As an American teenager reaches the end of his or her senior year in high school,
senioritis tends to set in. Students get their college acceptances in March or April, and then head down the long, fun stretch of proms, class trips, parties, with only a few hour-long exams that hardly matter, before a last long summer of freedom. It is usually a happy time in their lives.

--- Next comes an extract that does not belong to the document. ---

0.3796], ["P", 0.3858, 0.1343, 0.3806], ["P", 0.1182, 0.8732, 0.3812], ["P", 0.383, 0.6405, 0.3832], ["P", 0.6113, 0.3714, 0.3784], ["P", 0.8766, 0.1354, 0.3756], ["P", 0.6191, 0.8638, 0.38], ["P", 0.8845, 0.6196, 0.3783], ["Ga", 0.003, 0.2564, 0.3367], ["In", 0.2522, 0.003, 0.3386], ["Ga", 0.0002, 0.7497, 0.338], ["In", 0.2549, 0.5083, 0.339], ["Ga", 0.498, 0.2488, 0.3364], ["In", 0.7476, 0.9951, 0.3369], ["Ga", 0.4988, 0.748, 0.3376], ["In", 0.7492, 0.4953, 0.3369], ["P", 0.1144, 0.125, 0.2951], ["P", 0.3856, 0.375, 0.2951], ["P", 0.1144, 0.625, 0.2951], ["P", 0.3856, 0.875, 0.2951], ["P", 0.6144, 0.125, 0.2951], ["P", 0.8856, 0.375, 0.2951], ["P", 0.6144, 0.625, 0.2951], ["P", 0.8856, 0.875, 0.2951], ["Ga", 0.0, 0.0, 0.2529], ["In", 0.25, 0.25, 0.2529], ["Ga", 0.0, 0.5, 0.2529], ["In", 0.25, 0.75, 0.2529], ["Ga", 0.5, 0.0, 0.2529], ["In", 0.75, 0.25, 0.2529], ["Ga", 0.5, 0.5, 0.2529], ["In", 0.75, 0.75, 0.2529], ["P", 0.1144, 0.375, 0.2108], ["P", 0.3856, 0.125, 0.2108], ["P", 0.1144, 0.875, 0.2108], ["P", 0.3856, 0.625, 0.2108], ["P", 0.6144, 0.375, 0.2108], ["P", 0.8856, 0.125, 0.2108], ["P", 0.6144, 0.875, 0.2108], ["P", 0.8856, 0.625, 0.2108], ["Ga", 0.0, 0.25, 0.1686], ["In", 0.25, 0.0, 0.1686], ["Ga", 0.0, 0.75, 0.1686], ["In", 0.25, 0.5, 0.1686], ["Ga", 0.5, 0.25, 0.1686], ["In", 0.75, 0.0, 0.1686], ["Ga", 0.5, 0.75, 0.1686], ["In", 0.75, 0.5, 0.1686], ["P", 0.1144, 0.125, 0.1265], ["P", 0.3856, 0.375, 0.1265], ["P", 0.1144, 0.625, 0.1265], ["P", 0.3856, 0.875, 0.1265], ["P", 0.6144, 0.125, 0.1265], ["P", 0.8856, 0.375, 0.1265], ["P", 0.6144, 0.625, 0.1265], ["P", 0.8856, 0.875, 0.1265], ["Ga", 0.9931, 0.0053, 0.0873], ["In", 0.259, 0.2484, 0.0838], ["Ga", 0.0067, 0.4876, 0.086], ["In", 0.2558, 0.7448, 0.086], ["Ga", 0.505, 0.9914, 0.0831], ["In", 0.7565, 0.2464, 0.083], ["Ga", 0.4998, 0.4982, 0.0854], ["In", 0.7547, 0.745, 0.0831], ["P", 0.1211, 0.3668, 0.0403], ["P", 0.4053, 0.1324, 0.0405], ["P", 0.1165, 0.8861, 0.0507], ["P", 0.362, 0.5956, 0.0462], ["P", 0.6275, 0.3841, 0.0441], ["P", 0.878, 0.1059, 0.0397], ["P", 0.6075, 0.8549, 0.0379], ["P",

In France, on the other hand, this time of year is fraught with anxiety for students in their last year of lycée, called Terminale. They must spend long hours for many months preparing for the Baccalaureate, or bac, exams that will determine their whole future. They don't find out how they did until the end of the summer, when their results, with their name and grade, are publicly posted outside their schools. Then they have only a few weeks to scramble for a place in the next stage of their education. Students and parents have to be very well organized to make this happen correctly. The French system is merciless to those who don't know the rules.
Traditionally, the
first exam is the
bac philo, or philosophy exam. Although students specialize in various areas and there are several different
bacs, with varying prestige, everyone in
Terminale is required to take the
bac philo. This means that Thursday, the first day of the
bac, 642,235 seventeen- and eighteen-year-olds all across France sat down and for four hours answered questions about the meaning of life. On the
Bac S they included: "Does art need rules?" and "Is it up to us to be happy?"
This is hilarious!!! But it also explains why most of the French people I met are slightly more intellectual than their American counterparts.